Use the glossary of business finance terms to answer these questions.
1. What is stated as the main benefit of retaining as much profit as possible?
2. What do overdrafts incur that makes businesses tend to use them only in emergencies?
3. For which kind of businesses are grants typically reserved?

## Document excerpt
........
Capital Expenditure - Expenses spent to acquire or significantly improve the capacity or capabilities of the business. It includes payments for fixed assets such as land, buildings, equipment, and machinery.
Revenue Expenditure - Revenue expenses are incurred when a business purchases products or services necessary for generating revenue in the short term. It includes payments for the daily operations of a business, such as wages, raw materials, rent and electricity.
Personal Funds - When owners use their savings to fund business operations.
Retained Profits - The value of profits that the business reinvests into its operations, after paying taxes, bonuses, and dividends to its shareholders. The main benefit of retaining as much profit as possible is that it is a source of finance that does not incur any interest charges.
Sale of Assets - Businesses can sell dormant or inessential assets, such as old equipment and machinery, or land they own. However, businesses usually only tap into the sale of fixed assets when severe liquidity problems arise, as it is a short-term fix and they would have to purchase the fixed assets after the problem diminishes.
Share Capital - Finance raised from the sale of shares in the company. This is particularly useful for public limited companies who are able to sell its shares on a stock exchange. To repeatedly earn money from selling shares, businesses tend to perform stock buybacks using retained profits just to sell the stock again once its value rises.
Loan Capital - Finance obtained from commercial lenders such as banks, which tend to be weighed against collateral. Taking a loan is the easiest way for businesses to obtain urgent financing, but businesses face interest charges on the capital they borrowed.
Overdrafts - Businesses can temporarily overdraw on the money available in its bank account. This tends to only be used in emergencies, as overdrafts incur high interest charges, but allows a business to access immediate funds whenever needed.
Trade Credit - Businesses can pay suppliers in credit, allowing them to manage cash flow accounts or redirect cash to other operations if required.
Grants - Government financial gifts to support business activities, especially during times of economic hardship. Grants do not need to be repaid but are typically reserved for small local businesses rather than large businesses.
Subsidies - Government aid to reduce costs of production for businesses in a certain industry when the government feels they bring extended benefits to society, such as for essential products and services. However, subsidies usually come in agreement that the business lowers its prices, therefore the business does not typically stand to gain from subsidies from the government.
Debt Factoring - A financial service that allows businesses to ‘sell’ the debts owed to them in return for the cash amount up front, less the service fee of debt factors. This is used by businesses when urgent cash inflow is required.
........
## Data extract
Predictions of a model fitted to DFT for materials that may not exist

Formula & Space group & Method & ε″ (interband, 3 eV) \\
\hline
BaPdCa4 & F-43m & ML-DFT (r2SCAN) & 3.51 \\
ScNiRuRh & Pmmm & ML-DFT (r2SCAN) & 17.2 \\
Ni1 Os1 Ta1 & Pnma & ML-DFT (r2SCAN) & 24.2 \\
Ca3 Hf2 Zn2 & C2/m & ML-DFT (r2SCAN) & 7.42 \\
Mn4 Mo1 Zn1 & F-43m & ML-DFT (r2SCAN) & 21.2 \\
Ni4 Pt4 Ti1 & Cm & ML-DFT (r2SCAN) & 17.3 \\
Ca2 Ir1 Sn4 Zn1 & Amm2 & ML-DFT (r2SCAN) & 15.4 \\
Er3 Ni12 Pd6 Si6 Ti4 & R3m & ML-DFT (r2SCAN) & 15.5 \\
Hf1 Pd1 Te2 & Pmna & ML-r2SCAN+rVV10 & 10.6 \\
Rh1 Si2 Sr1 Zr1 & I-4m2 & ML-DFT (r2SCAN) & 12.7 \\
Au1 Ba1 In5 Ir1 & Imm2 & ML-DFT (r2SCAN) & 11.7 \\
S2 Sn1 Zr1 & R3m & ML-DFT (r2SCAN) & 8.8 \\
A fitted model's guesses for possibly hypothetical materials (not calculations).

Crystal & Space group & Functional & Interband contribution to ε$_{2}$ at 0.75 eV \\
\hline
GeRh$_{2}$Cu & #123 & ML-r²SCAN & 27.8 \\
Ca6Sb3P4Pd2Au6 & Cmmm & ML-r²SCAN & 15.7 \\
Dy$_{9}$Sb$_{5}$O$_{5}$ & #146 & ML-r²SCAN & 6.4 \\
Ba$_{3}$Pt$_{7}$Pd$_{2}$ & #2 & ML-r²SCAN & 29.2 \\
LaCuSnSe & #139 & ML-r²SCAN & 12.4 \\
TiPdSn2 & Pmn21 & ML-r²SCAN & 39.0 \\
PdAuZn & #107 & ML-r²SCAN & 27.5 \\
Th$_{4}$GaGeTe & #63 & ML-r²SCAN & 41.9 \\
Ca$_{3}$Mg$_{12}$Ga & #123 & ML-r²SCAN & 71 \\
LaY13GaAg6Pt2 & Im-3 & ML-r²SCAN & 47.6 \\
Al$_{4}$NbCo$_{3}$ & #47 & ML-r²SCAN & 39.0 \\
La$_{2}$NiRh & #11 & ML-r²SCAN & 21.3 \\
Nb5VW2 & I4/mmm & ML-r²SCAN & 49.4 \\
In$_{3}$Ga$_{3}$Cu$_{8}$SnRh$_{6}$ & #156 & ML-r²SCAN & 38.8 \\
Hf2IrRh5 & Pbam & ML-r²SCAN & 45.3 \\
YAg$_{9}$In$_{2}$ & #166 & ML-r²SCAN & 77 \\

ML-DFT-r2SCAN gives melt-quenched amorphous Hf–W–O (22.3 at.% Hf, 8.3 at.% W and 69.4 at.% O) (remark: a learned potential made the glass) a zero-frequency dielectric constant of 16.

ML estimates for possibly hypothetical materials (not simulated directly)

Formula & Symmetry & Functional & Result \\
\hline
Sr4HfSi3F24 & Pm, no. 6 & ML-r2SCAN meta-GGA & electronic permittivity by r2SCAN 2.11 \\
Ca3V4Co2P6H6O23 & Cmc2_1, no. 36 & ML-HSE06 hybrid DFT & electronic permittivity 3.08 \\
MnO(CrO4) & C2/c, no. 15 & ML-r²SCAN+U and HSE06 & electronic permittivity 5.67 \\
C4H16B10 & C2/c, no. 15 & ML-r2SCAN meta-GGA & electronic permittivity by r2SCAN 2.68 \\
NiPbF6 & R-3, no. 148 & ML-HSE06 hybrid DFT & electronic permittivity 2.59 \\
K4HCl2F & P2/m, no. 10 & ML-HSE06 hybrid DFT & electronic permittivity 2.21 \\
Al2Cd4Hg3Se10 & Iba2, no. 45 & ML-r2SCAN meta-GGA & electronic permittivity by r2SCAN 7.28 \\
AgMgScCl6 & P-31c, no. 163 & ML-r2SCAN meta-GGA & electronic permittivity 3.38 \\
ZnP2O6 & C2/c, no. 15 & ML-HSE06 hybrid DFT & electronic permittivity 2.68 \\
SiPSe & Pnna, no. 52 & ML-r2SCAN meta-GGA & electronic permittivity by r2SCAN 7.08 \\
Ba2MgO3 & P2_1/c, no. 14 & ML-r2SCAN meta-GGA & electronic permittivity by r2SCAN 3.69 \\
BaCuV2O7 & P2_1/c, no. 14 & ML-r²SCAN and HSE06 & electronic permittivity 3.74 \\
Ag3NbTe3O & R3m, no. 160 & ML-HSE06 hybrid DFT & electronic permittivity 6.72 \\
LiBaSb & P-6m2, no. 187 & ML-r²SCAN and r²SCAN+rVV10 & electronic permittivity 8.8 \\
La3BiO6 & P21/c & ML-r2SCAN meta-GGA & electronic permittivity by r2SCAN 4.76 \\
Ca3Ga2SiO8 & P-3m1, no. 164 & ML-HSE06 hybrid DFT & electronic permittivity 3.20 \\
Surrogate-model predictions:

trigonal Al2 Ca1 La2 O9 Ti1 (P3c1) was studied in ML-r2SCAN, where its εs equals 40.2. Within ML-r2SCAN+rVV10, the monoclinic O2 Sb2 Se1 (101̄) surface (C2/m) is found to have a surface energy σ of 0.26 J/m².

A fitted model's guesses for known or invented materials (not calculations)

ML-r²SCAN gives Dy4Si8Pd4Ru3Au (I-4m2, #119) (remark: 4f levels left out) an estimated band gap of 0.00 eV.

# Learned estimates of DFT results for real and hypothetical materials (not simulated directly)

F6 Hf5 Ti1 (#12), (131) surface plane; ML-RPBE; RPBE-calculated nitrogen adsorption energy ΔE_N*: -2.09 eV
Cu7 In3 Pd8 (#38), (119) surface plane; ML-RPBE; RPBE-calculated hydrogen adsorption energy ΔE_H*: -0.33 eV
TiAl2Si (I4/mmm), (112) surface; ML-r²SCAN; Cl adsorption energy (r2SCAN): -1.56 eV
Al3 Pd2 (#164), (11-20) surface plane; ML-RPBE; RPBE-calculated carbon adsorption energy ΔE_C*: 3.53 eV
Cr1 Ir2 Ni2 (#71), (011) surface plane; ML-r²SCAN; N adsorption energy (r2SCAN): -1.09 eV
C3 Cr2 Ti2 (#12), (001) surface plane; ML-RPBE; RPBE-calculated sulfur adsorption energy ΔE_S*: -2.45 eV
Mo2 Tc1 (#164), (11-1) surface plane; ML-RPBE; DFT-RPBE CO adsorption energy: -1.77 eV
Mg1 Pd1 Sr1 Ti1 (#216), (100) surface plane; an ML model of the study of adsorption in HSE06+D4 (starting from r²SCAN's structures); nitrogen adsorption energy E_ads at the HSE06-D4 level: -2.13 eV
RhAg2 (Imma), (011) surface; ML-RPBE; RPBE-calculated oxygen adsorption energy ΔE_O*: 1.24 eV
Ag2 Hg2 S5 Si1 (#5), (100) surface plane; ML-RPBE; RPBE-calculated hydrogen adsorption energy ΔE_H*: 0.91 eV
Bi1 La6 Sb3 Te2 (#12), (100) surface plane; an ML model of the study of adsorption in HSE06 (starting from r²SCAN's structures); DFT-HSE06 adsorption energy of atomic hydrogen: 0.20 eV
Mn12 N5 (#162), (0001) surface plane; ML-r²SCAN; H adsorption energy (r2SCAN): -0.74 eV
Li1 Rh1 Sn1 (#62), (101) surface plane; ML-RPBE; RPBE-calculated hydrogen adsorption energy ΔE_H*: -0.39 eV
Ca1 In6 Tb1 (#123), (001) surface plane; ML-BEEF-vdW, on RPBE's structures; adsorption energy ΔE_H calculated with the BEEF-vdW functional: 0.10 eV
Au1 Se1 Sn1 (#12), (20-1) surface plane; an ML model of the study of adsorption in HSE06 (starting from r²SCAN+rVV10's structures); DFT-HSE06 adsorption energy of atomic sulfur: 0.35 eV
Mn7Al6B28 (P6/m), (11-20) surface; ML-RPBE; RPBE-calculated hydrogen adsorption energy ΔE_H*: -0.69 eV
Ba3Hf2O7 (I4/mmm), (001) surface; ML-BEEF-vdW, on RPBE's structures; adsorption energy ΔE_H calculated with the BEEF-vdW functional: 0.98 eV
Ca4 In1 O12 Rh2 Y1 (#8), (001) surface plane; ML-r²SCAN; DFT-r2SCAN OH adsorption energy: 0.63 eV
NiV2Se4 (C2/m), (112) surface; ML-r²SCAN; H adsorption energy (r2SCAN): 0.23 eV
γ′-Co3Al, (111) surface plane; ML-RPBE; DFT-RPBE CO adsorption energy: -1.57 eV
Co2 Ge1 Mn2 Ni2 Sb1 (#166), (01-12) surface plane; ML-RPBE; RPBE-calculated chlorine adsorption energy ΔE_Cl*: -1.26 eV
Ga3 Ir1 O18 Sc8 (#11), (001) surface plane; an ML model of the study of adsorption in HSE06+D4 (starting from r²SCAN's structures); hydrogen adsorption energy E_ads at the HSE06-D4 level: -0.07 eV
Ag3S2 (R32), (10-14) surface; ML-RPBE; RPBE-calculated nitrogen adsorption energy ΔE_N*: 2.08 eV
Mg1 Rh1 Ru7 Ta1 (#187), (21-30) surface plane; ML-r²SCAN; H adsorption energy (r2SCAN): -0.87 eV
Ga2 O11 Pb2 Re2 Si2 (#38), (115) surface plane; ML-RPBE; RPBE-calculated chlorine adsorption energy ΔE_Cl*: -1.38 eV
Pb1 Pt1 Ta1 (#216), (110) surface plane; ML-RPBE; DFT-RPBE COOH adsorption energy: -1.28 eV
Al1 Rh2 Zn1 (#139), (114) surface plane; an ML model of the study of adsorption in HSE06+D4 (starting from r²SCAN's structures); hydrogen adsorption energy E_ads at the HSE06-D4 level: -0.71 eV
O10 Pb3 Ti2 (#35), (010) surface plane; ML-r²SCAN; DFT-r2SCAN CO adsorption energy: -0.84 eV
Al1 Cr1 Sn3 (#87), (121) surface plane; ML-BEEF-vdW, on RPBE's structures; adsorption energy ΔE_H calculated with the BEEF-vdW functional: 0.10 eV
Ni1 Pd2 Te2 (#72), (010) surface plane; an ML model of the study of adsorption in HSE06 (starting from r²SCAN's structures); DFT-HSE06 adsorption energy of atomic oxygen: 2.69 eV
Al3 Ca3 Ni2 (#148), (10-11) surface plane; ML-RPBE; RPBE-calculated hydrogen adsorption energy ΔE_H*: -0.55 eV
B53 Ni1 Y27 (#187), (0001) surface plane; ML-BEEF-vdW, on RPBE's structures; adsorption energy ΔE_H calculated with the BEEF-vdW functional: -0.96 eV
Crystal & Symmetry & Method & Result \\
\hline
selenium oxydifluoride (SeOF$_2$) & Pca2$_1$ & ML-r2SCAN+rVV10 & 13 component of the elastic stiffness tensor in Voigt notation 9 GPa \\
CoTiHfGe & C2/m & ML-r2SCAN meta-GGA & L* (CIELAB colour) 76.1 \\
Values estimated by a neural network (not simulated directly).

AgC3PH4Cl2 (P-1)
functional: ML-r²SCAN+rVV10
vib. free energy (200 K): 147.0 meV/atom

Mg3ZnMoS8 (#9)
functional: ML-r2SCAN
vib. free energy (200 K): 25.1 meV/atom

A fitted model's guesses for possibly hypothetical materials (not calculations)

compound, space group, method, result
lanthanum nickel hafnium oxide (La2NiHfO6), P21/c, ML-DFT-r2SCAN, static k value 24.2
SmAl20GeRh6, P-31m, ML-DFT-r2SCAN, compression modulus 126 GPa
........
## Response box
1. It is a source of finance that does not incur any interest charges.
2. High interest charges.
3. Small local businesses.